Chapter 12: The Diversity-Multiplexing Tradeoff

Learning Objectives

• State the asymptotic definitions of diversity gain $d^*$ and multiplexing gain $r$ for a MIMO block-fading channel, and explain why they are the two natural high-SNR resources competing inside the outage-probability exponent
• Prove the Zheng-Tse theorem: for an $n_t \times n_r$ i.i.d.

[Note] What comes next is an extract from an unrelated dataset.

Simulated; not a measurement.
{"property": "binding energies and charge levels of a defect pair", "host": "silicon", "formula": "Si", "space_group": "Fd-3m", "defect": "Au on a site of Si next to an interstitial vanadium (V, which isn't a vacancy)", "symbol": "Au_Si–V_i", "method": "The defects' values and the gaps are calculated by DFT, and not measured. The main ones are the hybrid HSE06's, with r²SCAN's beside them where those were obtained. The program is the DFT code (and for some runs version 0.2.0), a plane-wave PAW code, at 420 eV, with one mean-value k-point in each supercell. In every functional the cell is held at r²SCAN's lattice, and the host's sites and the distances between them are r²SCAN's. At each charge r²SCAN relaxed many starts in the small cell (sites, bonds made or broken, spins and random moves), and the best of those in the main cell. HSE06 then relaxed the best few at the charges that might be stable, with further starts where a carrier might settle on one atom. In the main cell the lowest states' energies add r²SCAN's change from that k-point to a 2×2×2 mesh. Charged cells have Kumagai and Oba's correction (Phys. Rev. B 89, 195205), by our own code, with the static permittivity. Band edges are the perfect crystal's in the same functional, a hybrid's from a coarse mesh plus r²SCAN's change to a fine one, and they aren't shifted to the measured gap. As a check of the size, r²SCAN's lowest structures were relaxed again in the large cell. There is no spin–orbit coupling, dispersion term or vibrational energy. Each run's spin is collinear and fixed. Open shells with no net spin were tried only on dangling bonds in a covalent crystal, or where some moments had turned over by themselves. Holes on separate anions were mostly tried only with parallel spins, so their net spin is undecided.", "known_error": "Against 60 measured levels of pairs, most of them in Si and none a deep one in an oxide, this method's HSE06 missed by 0.09 eV on average and by at most 0.42, so close levels or spins may be in the wrong order, and 14 of the 60 came out metastable or at or beyond a band's edge. Against 18 measured binding energies HSE06 missed by 0.21 eV on average and by at most 0.74, nearly always binding too strongly. Other functionals' values weren't checked against measurements. Levels in wide-gap oxides and nitrides are probably less sure, since they move with the share of exact exchange. The large cell moved about 95% of r²SCAN's levels and bindings by 0.09 eV or less, though it tends to move a layered host's further. Searching 61 defects again, with three times the random moves, found a lower state in HSE06 for 5 of them, by 0.2 to 0.5 eV, and at 7 of 183 stable charges.", "definitions": "The two parts are nearest neighbours of their kinds of site, and an interstitial lies beside its partner or on an atom beside it. A binding energy is the separate parts' energy less the pair's, so it's positive where they attract. At a fixed charge the parts share it in the cheapest way that their counted states allow, which may leave a hole (h⁺) or an electron (e⁻) to the crystal. At a given Fermi level each has its own stable charge, and electrons come and go at that level. A neutral defect is the lowest of its neutral state and its charged ones with their carriers given to the crystal, at the band's edge or self-trapped. Each charge has the lowest sites, shape and spin that were found for it, so a level may join states on unlike sites. Levels are thermodynamic. Stable charges, structures and unlabelled values are HSE06's. A level at or just beyond an edge is of a localised state, and may lie inside the real gap, above all where HSE06's is too narrow. Another functional's values are for the same charges, from its own valence band, and may lie outside its own gap. They're left out where no such state was obtained in it, or its lowest isn't counted. A state isn't counted if a carrier has over 30% of its weight spread on the far half of the atoms, so shallow, hydrogen-like levels are missing, and such a donor or acceptor shows as charged across the gap. Nor is one in which the host breaks down at an extreme charge, by joining its anions with more holes than the parts bring or by further atoms leaving their sites, though most that have a milder charge's shape do count, as do most pairs with v_O at +2. Such states weren't searched in full. A state's energy is its cell's less the perfect cell's, with its electrons exchanged at the valence band's top and no reservoir for its atoms. Its nearest atoms are in Å from its middle. An atom's moment is the spin in its share of the cell, which can be a neighbour's dangling bond's. A small v is a vacancy.", "notes_with_values_in_HSE06_unless_they_name_another_method": ["Some of these results are doubtful; see the notes after them."], "band_gap_eV": {"HSE06": 1.14, "r2SCAN": 0.77}, "binding_energies": {"at_fixed_charge": [{"reaction": "Au_Si(0) + V_i(+2) → Au_Si–V_i(+2)", "binding_eV": {"HSE06": 0.97, "r2SCAN": 1.03, "r2SCAN_in_the_large_cell": 1.07}}, {"reaction": "Au_Si(0) + V_i(+1) → Au_Si–V_i(+1)", "binding_eV": {"HSE06": 1.31, "r2SCAN": 1.36, "r2SCAN_in_the_large_cell": 1.37}}, {"reaction": "Au_Si(-1) + V_i(+1) → Au_Si–V_i(0)", "binding_eV": {"HSE06": 1.69, "r2SCAN": 1.75, "r2SCAN_in_the_large_cell": 1.74}}, {"reaction": "Au_Si(-1) + V_i(0) → Au_Si–V_i(-1)", "binding_eV": {"HSE06": 1.95, "r2SCAN": 1.72, "r2SCAN_in_the_large_cell": 1.71}}], "by_fermi_level_in_HSE06": [{"fermi_level": "the valence band's top", "reaction": "Au_Si(+1) + V_i(+2) + e⁻ → Au_Si–V_i(+2)", "binding_eV": {"HSE06": 0.78}}, {"fermi_level": "mid-gap", "reaction": "Au_Si(0) + V_i(+1) + e⁻ → Au_Si–V_i(0)", "binding_eV": {"HSE06": 1.58}}, {"fermi_level": "the conduction band's bottom", "reaction": "Au_Si(-1) + V_i(0) → Au_Si–V_i(-1)", "binding_eV": {"HSE06": 1.95}}], "between_neutral_defects_in_HSE06": {"binding_eV": {"HSE06": 1.98}, "with_their_carriers_in_the_crystal": []}}, "stable_charges_in_HSE06": [2, 1, 0, -1], "charge_transition_levels": [{"transition": "(+2/+1)", "above_valence_band_eV": {"HSE06": 0.1, "r2SCAN": -0.13, "r2SCAN_in_the_large_cell": -0.11}, "below_conduction_band_in_HSE06_eV": 1.05}, {"transition": "(+1/0)", "above_valence_band_eV": {"HSE06": 0.3, "r2SCAN": 0.13, "r2SCAN_in_the_large_cell": 0.14}, "below_conduction_band_in_HSE06_eV": 0.84}, {"transition": "(0/-1)", "above_valence_band_eV": {"HSE06": 0.72, "r2SCAN": 0.58, "r2SCAN_in_the_large_cell": 0.57}, "below_conduction_band_in_HSE06_eV": 0.43}], "parts_alone": {"Au_Si": {"stable_charges_in_HSE06": [1, 0, -1], "charge_transition_levels": [{"transition": "(+1/0)", "above_valence_band_eV": {"HSE06": 0.19, "r2SCAN": 0.08, "r2SCAN_in_the_large_cell": 0.1}, "below_conduction_band_in_HSE06_eV": 0.96}, {"transition": "(0/-1)", "above_valence_band_eV": {"HSE06": 0.68, "r2SCAN": 0.52, "r2SCAN_in_the_large_cell": 0.51}, "below_conduction_band_in_HSE06_eV": 0.46}], "levels_at_or_just_beyond_an_edge_in_HSE06": [{"transition": "(+2/+1)", "above_valence_band_eV": {"HSE06": -0.08, "r2SCAN": -0.15, "r2SCAN_in_the_large_cell": -0.1}, "below_conduction_band_in_HSE06_eV": 1.23}, {"transition": "(-1/-2)", "above_valence_band_eV": {"HSE06": 1.18, "r2SCAN": 0.94, "r2SCAN_in_the_large_cell": 0.93}, "below_conduction_band_in_HSE06_eV": -0.04}]}, "V_i": {"stable_charges_in_HSE06": [2, 1, 0], "charge_transition_levels": [{"transition": "(+2/+1)", "above_valence_band_eV": {"HSE06": 0.43, "r2SCAN": 0.2, "r2SCAN_in_the_large_cell": 0.2}, "below_conduction_band_in_HSE06_eV": 0.71}, {"transition": "(+1/0)", "above_valence_band_eV": {"HSE06": 0.98, "r2SCAN": 0.55, "r2SCAN_in_the_large_cell": 0.55}, "below_conduction_band_in_HSE06_eV": 0.17}]}}, "states": [{"method": "HSE06", "charge": 4, "stable_for_fermi_levels_eV": null, "net_spin_μB": 2, "structure": "One V lies between the sites, with 9 Si at 2.45 to 2.81 Å and 1 Au at 2.65 Å. One Au lies on a 4-fold site of Si, with 4 Si at 2.36 to 2.46 Å and 1 V at 2.65 Å. Those two atoms are 2.65 Å apart. Its largest moments, in μB, are 2.24 on V, -0.14 on Si and -0.10 on Au.", "energy_eV": {"HSE06": -15424.563}, "of_which_Kumagai_Oba_correction_eV": 1.753}, {"method": "HSE06, with r²SCAN's change to the finer mesh in its energy", "charge": 3, "stable_for_fermi_levels_eV": null, "net_spin_μB": 1, "structure": "One Au lies on a 4-fold site of Si, with 4 Si at 2.36 to 2.46 Å and 1 V at 2.65 Å. One V lies between the sites, with 9 Si at 2.42 to 2.82 Å and 1 Au at 2.65 Å. Those two atoms are 2.65 Å apart. Its largest moments, in μB, are 2.17 on V, -0.20 on Au, -0.19 on Si and -0.15 on Si.", "energy_eV": {"HSE06": -15425.041}, "of_which_Kumagai_Oba_correction_eV": 1.109}, {"method": "HSE06, with r²SCAN's change to the finer mesh in its energy", "charge": 2, "stable_for_fermi_levels_eV": [0.0, 0.1], "net_spin_μB": 2, "structure": "One Au lies on a 4-fold site of Si, with 4 Si at 2.42 to 2.48 Å and 1 V at 2.75 Å. One V lies between the sites, with 9 Si at 2.44 to 2.77 Å and 1 Au at 2.75 Å. Those two atoms are 2.75 Å apart. Its largest moments, in μB, are 2.22 on V, -0.13 on Si, -0.12 on Au and -0.11 on Si.", "energy_eV": {"HSE06": -15425.632}, "of_which_Kumagai_Oba_correction_eV": 0.602, "nearest_atoms": ["Au -1.38 0.00 0.00", "V 1.38 0.00 0.00", "Si -2.92 -1.32 -1.30", "Si -2.92 1.30 1.32", "Si 0.03 1.44 -1.44", "Si 0.02 -1.45 1.45", "Si 2.80 -1.43 -1.42", "Si 2.81 1.42 1.43", "Si 4.13 0.00 0.01", "Si 1.40 2.77 -0.01", "Si 1.40 0.01 -2.77", "Si 1.40 -2.77 0.01", "Si 1.40 -0.01 2.77"], "next_state_found": {"method": "HSE06, with r²SCAN's change to the finer mesh in its energy", "higher_by_eV": {"HSE06": 0.26}, "net_spin_μB": 2, "structure": "One Au lies on a 4-fold site of Si, with 4 Si at 2.36 to 2.46 Å and 1 V at 2.62 Å. One V lies between the sites, with 9 Si at 2.45 to 2.78 Å and 1 Au at 2.62 Å. Those two atoms are 2.62 Å apart. Its largest moments, in μB, are 2.29 on V and -0.13 on Si."}}, {"method": "HSE06, with r²SCAN's change to the finer mesh in its energy", "charge": 1, "stable_for_fermi_levels_eV": [0.1, 0.3], "net_spin_μB": 1, "structure": "One Au lies on a 4-fold site of Si, with 4 Si at 2.39 to 2.46 Å and 1 V at 2.75 Å. One V lies between the sites, with 9 Si at 2.43 to 2.77 Å and 1 Au at 2.75 Å. Those two atoms are 2.75 Å apart. Its largest moments, in μB, are 2.21 on V, -0.29 on Au, -0.21 on Si, -0.16 on Si, -0.14 on Si and -0.14 on Si.", "energy_eV": {"HSE06": -15425.536}, "of_which_Kumagai_Oba_correction_eV": 0.208, "nearest_atoms": ["Au -1.38 -0.01 0.02", "V 1.38 0.01 -0.02", "Si -2.85 -1.35 1.34", "Si -2.83 1.35 -1.35", "Si 0.02 -1.42 -1.44", "Si 0.02 1.44 1.42", "Si 2.81 1.43 -1.43", "Si 2.80 -1.42 1.42", "Si 4.12 0.01 -0.01", "Si 1.40 0.00 -2.77", "Si 1.40 2.77 0.00", "Si 1.39 -2.76 -0.01", "Si 1.39 0.01 2.76"], "next_state_found": {"method": "HSE06, with r²SCAN's change to the finer mesh in its energy", "higher_by_eV": {"HSE06": 0.11}, "net_spin_μB": 3, "structure": "One V lies between the sites, with 9 Si at 2.42 to 2.78 Å and 1 Au at 2.61 Å. One Au lies on a 4-fold site of Si, with 4 Si at 2.34 to 2.50 Å and 1 V at 2.61 Å. Those two atoms are 2.61 Å apart. Its largest moments, in μB, are 2.40 on V and 0.19 on Si."}}, {"method": "HSE06, with r²SCAN's change to the finer mesh in its energy", "charge": 0, "stable_for_fermi_levels_eV": [0.3, 0.72], "net_spin_μB": 2, "structure": "One Au lies on a 4-fold site of Si, with 4 Si at 2.34 to 2.44 Å and 1 V at 2.58 Å. One V lies between the sites, with 9 Si at 2.46 to 2.75 Å and 1 Au at 2.58 Å. Those two atoms are 2.58 Å apart. Its largest moments, in μB, are 2.31 on V, -0.13 on Au and -0.13 on Si.", "energy_eV": {"HSE06": -15425.234}, "of_which_Kumagai_Oba_correction_eV": 0, "nearest_atoms": ["Au -0.73 0.77 0.73", "V 0.73 -0.77 -0.73", "Si -2.11 2.06 2.11", "Si -2.00 -0.73 -0.72", "Si 0.72 -0.73 2.00", "Si 0.77 1.99 -0.77", "Si 2.16 -2.17 0.70", "Si -0.70 -2.17 -2.16", "Si 2.17 0.70 -2.17", "Si 0.73 -3.49 -0.73", "Si 3.48 -0.74 -0.73", "Si 0.73 -0.74 -3.48"], "next_state_found": {"method": "HSE06, with r²SCAN's change to the finer mesh in its energy", "higher_by_eV": {"HSE06": 0.16}, "net_spin_μB": 4, "structure": "One Au lies on a 4-fold site of Si, with 4 Si at 2.33 to 2.48 Å and 1 V at 2.62 Å. One V lies between the sites, with 9 Si at 2.48 to 2.74 Å and 1 Au at 2.62 Å. Those two atoms are 2.62 Å apart. Its largest moments, in μB, are 2.54 on V, 0.17 on Si, 0.16 on Si and 0.14 on Au."}}, {"method": "HSE06, with r²SCAN's change to the finer mesh in its energy", "charge": -1, "stable_for_fermi_levels_eV": [0.72, 1.14], "net_spin_μB": 3, "structure": "One V lies between the sites, with 9 Si at 2.49 to 2.72 Å and 1 Au at 2.61 Å. One Au lies on a 4-fold site of Si, with 4 Si at 2.31 to 2.46 Å and 1 V at 2.61 Å. Those two atoms are 2.61 Å apart. Its largest moments, in μB, are 2.48 on V.", "energy_eV": {"HSE06": -15424.519}, "of_which_Kumagai_Oba_correction_eV": -0.009, "nearest_atoms": ["V -0.75 -0.75 0.75", "Au 0.75 0.75 -0.75", "Si 2.09 2.09 -2.09", "Si -0.76 1.96 0.76", "Si -0.76 -0.76 -1.97", "Si 1.96 -0.76 0.76", "Si 0.73 -2.17 2.17", "Si -2.17 0.73 2.17", "Si -2.17 -2.17 -0.73", "Si -0.74 -0.74 3.47", "Si -0.74 -3.47 0.74", "Si -3.47 -0.74 0.74"], "next_state_found": {"method": "HSE06", "higher_by_eV": {"HSE06": 0.55}, "net_spin_μB": 1, "structure": "One Au lies on a 4-fold site of Si, with 4 Si at 2.32 to 2.45 Å and 1 V at 2.60 Å. One V lies between the sites, with 9 Si at 2.44 to 2.74 Å and 1 Au at 2.60 Å. Those two atoms are 2.60 Å apart. Its largest moments, in μB, are 0.97 on V."}}], "search": {"charges_tried": [-4, -3, -2, -1, 0, 1, 2, 3, 4, 5, 6], "r2SCAN_relaxations_in_the_small_cell": 592, "r2SCAN_relaxations_in_the_main_cell": 59, "HSE06_relaxations": 18}, "host_crystal": {"lattice": "relaxed in r²SCAN", "primitive_cell_Å": ["0.0000 2.7221 -2.7221", "-2.7221 -2.7221 0.0000", "0.0000 2.7221 2.7221"], "atoms_Å": ["Si -2.0415 0.6805 -2.0416", "Si -0.6805 2.0416 2.0416"], "static_permittivity_in_r2SCAN_xx_yy_zz": [11.7, 11.7, 11.7], "supercells": {"small": {"atoms": 64, "nearest_image_Å": 10.9}, "main": {"atoms": 216, "nearest_image_Å": 16.3, "matrix": [[-3, -6, -3], [-3, 0, 3], [-3, 0, -3]], "k_point": [0.23, -0.23, -0.25]}, "large": {"atoms": 512, "nearest_image_Å": 21.8}}}, "notes_on_the_results": {"notes_with_values_in_HSE06_unless_they_name_another_method": ["Au_Si(+1) has another spin within 0.1 eV, so its spin is undecided.", "Au_Si(0) has another spin within 0.1 eV, so its spin is undecided.", "Au_Si(-1) has another spin within 0.1 eV, so its spin is undecided.", "V_i(0) has another spin within 0.1 eV, so its spin is undecided."]}, "run_times": ["search of many r²SCAN relaxations, four at a time, in the small cell, 16 runs (64 to 65 atoms): 553 to 2,084 s each on 16 vCPUs (AMD EPYC).", "r²SCAN relaxation, in the main cell, 60 runs: 70 to 451 s each on 8 vCPUs (AMD EPYC).", "HSE06 band edges, in the primitive cell (2 atoms): 7 s on 32 vCPUs (AMD EPYC).", "r²SCAN band edges, in the primitive cell, 2 runs (2 atoms): 6 to 14 s each on 32 vCPUs (AMD EPYC).", "HSE06 relaxation, in the main cell, 19 runs: 7 to 54 s each on one H100.", "r²SCAN single point, in the main cell on 2×2×2 k-points, 30 runs: 87 to 372 s each on 16 vCPUs (AMD EPYC).", "r²SCAN single point, in the main cell, 12 runs: 129 to 209 s each on 8 vCPUs (AMD EPYC).", "r²SCAN relaxation, in the large cell: 113 s on 32 vCPUs (AMD EPYC).", "r²SCAN relaxation, in the large cell, 4 runs: 17 to 19 s each on one H100."]}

Rayleigh channel with block length $L \ge n_t + n_r - 1$, the diversity-multiplexing tradeoff curve is the piecewise-linear interpolation $d^*(r) = (n_t - r)(n_r - r)$, $r \in \{0, 1, \ldots, \min(n_t, n_r)\}$
• Interpret the DMT as the fundamental constraint every space-time code designer navigates: every unit of multiplexing gain costs diversity, and the cost function is quadratic at the endpoints and linear between corner points
• Classify the classical space-time codes by their $(r, d)$ operating points on the DMT curve: Alamouti at $(1, 2 n_r)$, V-BLAST-ZF at $(\min(n_t, n_r), n_r - n_t + 1)$, V-BLAST-ML at $(\min(n_t, n_r), n_r)$, and the Golden / CDA codes as DMT-optimal for all $r$
• Refine the basic DMT statement for short block length $L < n_t + n_r - 1$ (tradeoff truncation) and for spatially correlated fading (coding-gain reduction without DMT-exponent loss for full-rank correlation)
• Use the exponential-equality notation $\doteq$ fluently and distinguish DMT statements (asymptotic exponents) from finite-SNR statements (coding gains, moderate-SNR slopes)